CCE’s Board was treated to a special panel program on December 12th organized by the CCE Bench Bar Media Dialogue Project, entitled “Secret Courts, Secret Law.” The panel discussed a wide range of thought-provoking questions, including under what circumstances are secret courts created in the US legal system? What are the unique challenges that arise with regard to litigating secret law or before secret courts? What might the public not appreciate about the costs of secret courts/secret law and are these costs unavoidable? Could secret courts be differently configured while still respecting the underlying justification of secrecy? How does “precedent” work in a system in which the rulings at issue are not publicly available? What are the broader impacts that secret courts and secret law have on our common law system? What lessons should we take away from the military commissions/FISA Court with regard to the desirability of secret law and secret courts? These were a selection of the interesting issues discussed. All in all, it was a well-received and informative program. 

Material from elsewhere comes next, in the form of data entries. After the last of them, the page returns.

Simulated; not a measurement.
{"formula": "K2HfCl6", "space_group": "P2_1/c", "property": "effective masses", "method": {"name": "r²SCAN+rVV10 without spin–orbit coupling or phonons, as the bare bands' conductivity masses, averaged over each edge's carriers at 300 K", "program": "The DFT code and BoltzTraP2 26.3.1"}, "notes": ["A carrier's mass is the harmonic mean over directions.", "The distance to the next band is the least at one k-point, among the states within 0.1 eV of the edge.", "The remaining notes are on the crystal's structure and ground state.", "The gap of a halide in r²SCAN+rVV10 is typically 25 to 35% too narrow, by our tests."], "caution": "Some of these results are doubtful; see the notes after them.", "values": {"electron_mass_mₑ": 3.7, "electron_masses_by_direction_mₑ": {"normal to the ab plane": 3.0, "along b": 4.1, "along a": 4.4}, "electron_density_of_states_mass_mₑ": 4.1, "effective_density_of_conduction_states_at_300_K_per_cm3": 2.1e+20, "conduction_bottom_at": "Γ", "distance_to_the_next_conduction_band_eV": 0.0, "hole_mass_mₑ": 4.9, "hole_masses_by_direction_mₑ": {"at 11° from the normal to the ab plane": 3.5, "at 11° from a": 6.1, "along b": 6.2}, "hole_density_of_states_mass_mₑ": 11, "effective_density_of_valence_states_at_300_K_per_cm3": 9.7e+20, "valence_top_at": "Γ", "distance_to_the_next_valence_band_eV": 0.0}, "structure": {"cell": {"a": 6.963, "b": 7.142, "c": 12.031, "beta": 124.7}, "sites": [["K", "4e", 0.2665, 0.055, 0.7512], ["Hf", "2a", 0, 0, 0], ["Cl", "4e", 0.1796, 0.0054, 0.2437], ["Cl", "4e", 0.2259, 0.7183, 0.0292], ["Cl", "4e", 0.3173, 0.1977, 0.0335]], "relaxed_in": "r²SCAN+rVV10", "starting_structure": "a calculated one from the Alexandria database"}, "ground_state": {"method": "r²SCAN+rVV10", "program": "dft", "energy_above_hull_meV_per_atom": 0, "magnetic_order": "none"}, "notes_on_the_results": {"on_the_method": {"known_error": "We have no test on bands as narrow as its electrons' and holes', whose masses depend strongly on the functional, and whose real carriers often hop as small polarons."}}, "run_times": {"this_property": ["r²SCAN+rVV10 single point with band energies, 5 runs (18 atoms, 24 k-points): from 11 s (bands at 39 k-points) to 71 s (bands at 320 k-points) on 16 vCPUs, summing to 3.4 min.", "r²SCAN+rVV10 single point with band energies (18 atoms, 24 k-points, bands at 1 k-point): 9 s on 4 vCPUs (AMD EPYC).", "BoltzTraP2, band interpolation and Boltzmann transport (18 atoms, 18 bands, 525 irreducible k-points): 8 s on 4 vCPUs (Intel Xeon).", "Together these used 55 vCPU-minutes."]}}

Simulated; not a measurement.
{"formula": "RaP3", "space_group": "C2/m", "property": "effective masses", "method": {"name": "r²SCAN+rVV10 without spin–orbit coupling or phonons, as the bare bands' conductivity masses, averaged over each edge's carriers at 300 K", "program": "The DFT code and BoltzTraP2 26.3.1", "known_error": "In our tests against HSE06 with spin–orbit coupling, r²SCAN's mean masses were 8% off for the electrons of 12 semiconductors and 13% off for the holes of nine, which were mostly too light."}, "notes": ["A carrier's mass is the harmonic mean over directions.", "The distance to the next band is the least at one k-point, among the states within 0.1 eV of the edge.", "Coordinates of k are in the reciprocal axes of the conventional cell.", "The remaining notes are on the crystal's structure and ground state.", "Nearly all the compounds of Ra from which the hull is built are copies of like elements' compounds, so a missing competing phase is likelier than usual."], "caution": "The crystal's structure or ground state is in some doubt; see the notes after the results.", "values": {"electron_mass_mₑ": 0.48, "electron_masses_by_direction_mₑ": {"along b": 0.31, "at 4° from c": 0.48, "at 4° from the normal to the bc plane": 1.0}, "electron_density_of_states_mass_mₑ": 0.76, "effective_density_of_conduction_states_at_300_K_per_cm3": 1.7e+19, "conduction_bottom_at": "near k = (0.24, 0, −0.05)", "distance_to_the_next_conduction_band_eV": 0.63, "hole_mass_mₑ": 1.2, "hole_masses_by_direction_mₑ": {"along b": 0.76, "at 13° from c": 1.0, "at 13° from the normal to the bc plane": 3.1}, "hole_density_of_states_mass_mₑ": 2.1, "effective_density_of_valence_states_at_300_K_per_cm3": 7.4e+19, "valence_top_at": "near k = (0.51, 0, −0.55)", "distance_to_the_next_valence_band_eV": 0.4}, "structure": {"cell": {"a": 11.943, "b": 7.742, "c": 4.873, "beta": 112.39}, "sites": [["Ra", "4i", 0.1735, 0, 0.31], ["P", "4i", 0.4114, 0, 0.0271], ["P", "8j", 0.0807, 0.2694, 0.7067]], "relaxed_in": "r²SCAN+rVV10", "starting_structure": "a guess, made by putting other elements into another crystal's structure, with its cell estimated from like compounds, by learned potentials and a fit to DFT's volumes"}, "ground_state": {"method": "r²SCAN+rVV10", "program": "dft", "energy_above_hull_meV_per_atom": 0, "magnetic_order": "none"}, "notes_on_the_results": {"notes": ["The remaining notes are on the crystal's structure and ground state.", "At its size, the gap in r²SCAN+rVV10 is typically 20 to 40% too narrow, by our tests, and can be under half the real one."]}, "run_times": {"this_property": ["r²SCAN+rVV10 single point with band energies, 5 runs (8 atoms, 120 k-points): from 7 s (bands at 88 k-points) to 18 s (bands at 320 k-points) on 16 vCPUs (AMD EPYC), summing to 59 s.", "r²SCAN+rVV10 single point with band energies (8 atoms, 120 k-points, bands at 2 k-points): 12 s on 4 vCPUs (AMD EPYC).", "BoltzTraP2, band interpolation and Boltzmann transport (8 atoms, 3 bands, 569 irreducible k-points): 11 s on 4 vCPUs (AMD EPYC).", "Together these used 17 vCPU-minutes."]}}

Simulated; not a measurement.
{"formula": "ErPdAs", "space_group": "Pnma", "property": "band gap", "method": {"name": "HSE06, without phonons or spin–orbit coupling", "program": "our DFT code", "known_error": "In our tests HSE06 closed several narrow gaps, of up to 0.3 eV, and an optical one of 0.75 eV. A zero can also be false where the real crystal has a lower symmetry."}, "notes": ["The remaining notes are on the crystal's structure and ground state.", "Er is calculated as trivalent, with its 4f electrons held in the core, so their moment and levels are left out. Its PAW file is pslibrary's, regenerated with an added f projector that was set by agreement with VASP."], "caution": "The crystal's structure or ground state is in some doubt; see the notes after the results.", "values": {"band_gap_eV": 0.0}, "structure": {"cell": {"a": 6.998, "b": 4.072, "c": 7.88}, "sites": [["Er", "4c", 0.0338, 0.25, 0.1926], ["Pd", "4c", 0.1408, 0.25, 0.5632], ["As", "4c", 0.2441, 0.25, 0.8794]], "relaxed_in": "r²SCAN", "starting_structure": "a calculated one from the Materials Project"}, "ground_state": {"method": "r²SCAN", "program": "our DFT code", "energy_above_hull_meV_per_atom": 3, "band_gap_eV": 0.0, "magnetic_order_without_4f_moments": "none"}, "notes_on_the_results": {"notes": ["The bands touch, cross or nearly do, so any gap is under 0.05 eV.", "The band edges aren't followed once the gap has closed, so how far the bands overlap or have crossed is unknown.", "The remaining notes are on the crystal's structure and ground state.", "Learned potentials relaxed some other structures of this formula and put them higher, and DFT didn't calculate them, so one may still be lower.", "The ground state's bands, in r²SCAN, touch or overlap only slightly, and that functional can close a real gap."]}, "run_times": {"this_property": ["Our DFT code, HSE06 single point with band energies (12 atoms, 72 k-points, bands at 7 k-points): 6.0 min on 16 vCPUs (AMD EPYC)."]}}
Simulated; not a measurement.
{"formula": "Li7Ba2CuN4", "space_group": "Imm2", "property": "Bader charges", "method": {"name": "r²SCAN, with Bader's analysis of the density", "program": "our DFT code", "known_error": "In our tests on over 100 crystals, our DFT code's and VASP's mean charges of an element differed by 0.01 e in the median, and by about 0.3 e at most, in perchlorates, where our DFT code's match a calculation with all the electrons."}, "notes": ["Sites are numbered by element in the order of the structure's list, and are given only where an element's atoms differ by 0.05 e or more.", "A Bader charge is not an oxidation state: in a salt it's usually smaller, and in an alloy it also counts how the atoms share the space.", "Our own script averages the atoms' charges, and gives any maximum of the density on a bond between two like atoms of a non-metal or metalloid to those atoms."], "values": {"mean_charges_e": {"Li": 0.85, "Ba": 1.25, "Cu": 0.15, "N": -2.14}, "charges_of_unlike_sites_e": {"N1": -2.29, "N2": -1.73, "N3": -2.31, "N4": -2.25}, "mean_basin_volumes_Å3": {"Li": 3.6, "Ba": 28.0, "Cu": 21.5, "N": 25.5}}, "structure": {"cell": {"a": 3.735, "b": 3.849, "c": 28.437}, "sites": [["Li", "2a", 0, 0, 0], ["Li", "2a", 0, 0, 0.1543], ["Li", "2a", 0, 0, 0.4731], ["Li", "2a", 0, 0, 0.6781], ["Li", "2b", 0, 0.5, 0.4035], ["Li", "2b", 0, 0.5, 0.7207], ["Li", "2b", 0, 0.5, 0.93], ["Ba", "2a", 0, 0, 0.5766], ["Ba", "2b", 0, 0.5, 0.8267], ["Cu", "2b", 0, 0.5, 0.2502], ["N", "2a", 0, 0, 0.3972], ["N", "2a", 0, 0, 0.7527], ["N", "2b", 0, 0.5, 0.0038], ["N", "2b", 0, 0.5, 0.6463]], "relaxed_in": "r²SCAN", "starting_structure": "a calculated one, made by putting other elements into a structure from the Materials Project or the Crystallography Open Database and relaxing it with the learned potential PET-OMat"}, "ground_state": {"method": "r²SCAN", "program": "our DFT code", "energy_above_hull_meV_per_atom": 10, "magnetic_order": "none"}, "notes_on_the_results": {"notes": ["The remaining notes are on the crystal's structure and ground state.", "At its size, the gap in r²SCAN is typically 20 to 40% too narrow, by our tests, and can be under half the real one."]}, "run_times": {"this_property": ["Our DFT code, r²SCAN single point with Bader charges (14 atoms, 192 k-points): 15 s on 4 vCPUs (AMD EPYC)."]}}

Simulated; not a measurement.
{"formula": "LaPO4", "space_group": "P6_222", "property": "piezoelectric response", "method": {"name": "r²SCAN, from the Berry phases and stresses of strained cells, the Born charges and the vibrations at Γ, at 0 K", "program": "dft", "known_error": "In our tests of r²SCAN on three crystals like wurtzite, d₃₃ was 2 to 20% from the measured one, and a soft crystal's coefficients, or those whose electrons' and atoms' parts largely cancel, can be much further off."}, "notes": ["The coefficients are the independent ones of one domain, in Voigt's notation, with x along a and y in the plane of a and b. e is for a held strain, and d for a free crystal.", "The remaining notes are on the crystal's structure and ground state.", "A real form can lie above another if it is made at high pressure or temperature. DFT can also misrank two forms, as r²SCAN puts rutile above anatase, and hcp Co above bcc.", "The gap in r²SCAN is typically 20 to 30% too narrow, by our tests."], "caution": "Some of these results are doubtful; see the notes after them.", "structure": {"cell": {"a": 7.239, "c": 6.464}, "sites": [["La", "3c", 0.5, 0, 0], ["P", "3d", 0.5, 0, 0.5], ["O", "12k", 0.136, 0.4477, 0.3121]], "relaxed_in": "r²SCAN", "starting_structure": "a calculated one from the Materials Project"}, "values": {"largest_longitudinal_e_C_per_m2": 0.0, "largest_longitudinal_d_pC_per_N": 0.0, "largest_shear_d_pC_per_N": 0.3, "size_of_hydrostatic_d_pC_per_N": 0.0, "largest_longitudinal_g_mV_m_per_N": 0.0, "largest_thickness_coupling_k2_percent": 0.0, "largest_shear_thickness_coupling_k2_percent": 0.0, "largest_clamped_film_e31f_C_per_m2": 0.01, "largest_harvesting_figure_GPa": 0.0, "e_C_per_m2": {"e14": -0.01}, "d_pC_per_N": {"d14": -0.3}, "elastic_constants_GPa": {"C11": 156, "C12": 58.9, "C13": 59.6, "C33": 225, "C44": 35.4}}, "ground_state": {"method": "r²SCAN", "program": "dft", "energy_above_hull_meV_per_atom": 36, "magnetic_order": "none"}, "notes_on_the_results": {"notes": ["Its symmetry allows a shear response alone, and no longitudinal one. Of e₁₄, +0.03 comes from the electrons with the atoms held, and −0.04 from the atoms' shifts.", "A plate's most nearly longitudinal thickness vibration has a coupling k² of under 0.1%, however the plate is cut. A shear thickness vibration's k² is under 0.1% in any cut.", "In a film that its substrate holds in the plane, the transverse coefficient e₃₁,f, which is the charge on its faces for a stretch in the plane, is up to 0.01 C/m² in size, with the film's normal along any direction normal to c. The harvesting figure e₃₁,f²/ε is under 0.1 GPa.", "The largest shear coefficient of any cut is 0.3 pC/N in size, with the field along any direction normal to c, and the shear in the plane normal to the field. The crystal isn't polar, so an equal pressure on all sides gives no polarisation.", "No total e here reaches 0.1 C/m², and two programs' values can differ by 0.02 C/m², so e and the figures that follow from it are rough.", "The remaining notes are on the crystal's structure and ground state.", "The crystal lies 36 meV per atom above another structure of this formula, a measured one (COD 9001647) in space group P2_1/c."]}, "run_times": {"this_property": ["r²SCAN DFPT Γ-point phonons, permittivity and Born charges with their ground state (18 atoms, 4×4×4 k-mesh, further k-points of its own for the field's response): 51 s on 16 vCPUs (AMD EPYC).", "r²SCAN single point with Berry-phase polarisation, 5 runs (18 atoms, 4×4×4 k-mesh): 24 to 47 s each on 4 vCPUs (AMD EPYC), summing to 2.9 min.", "Together these used 25 vCPU-minutes."]}}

The distinguished moderator and panel were:

  • Professor Stephen Vladeck, program moderator and professor of law at the American University Washington College of Law, a nationally recognized expert on the role of the federal courts in the war on terrorism;
  • Barry Coburn, CCE Board Director from Coburn & Greenbaum, whose extensive criminal and civil legal experience has included the representation of Omar Khadr, the youngest detainee at the Guantanamo prison facility;
  • Siobhan Gorman, the national security reporter for The Wall Street Journal, who has covered national security and intelligence issues for over 15 years;
  • William Kuebler, a Lieutenant Commander in the US Navy and Assistant Professor at the US Naval Academy, who most recently served as defense counsel with the Office of Military Commissions in DC and Guantanamo Bay, where he was detailed to the military commission cases of Ghassan Al Sharbi and Omar Khadr;
  • Hon. James Roberton, a Neutral with the resolution firm of JAMS and, prior to that, a US District Judge in DC for more than 15 years, including service on the Federal Intelligence Surveillance Court;
  • David Schulz, a partner at Levine Sullivan Koch & Schulz, who has represented journalists and news organizations for more than 30 years; and
  • Kenneth Wainstein, a partner and co-chair of the Business Fraud Group at Cadwalader Wickersham & Taft who, prior to his private practice, served as Homeland Security Advisor and General Counsel to the FBI.

Thanks to Dialogue Committee co-chairs Laura Handman and Jim McLaughlin for their leadership of the Dialogue Project and their time and effort to organize the excellent panel.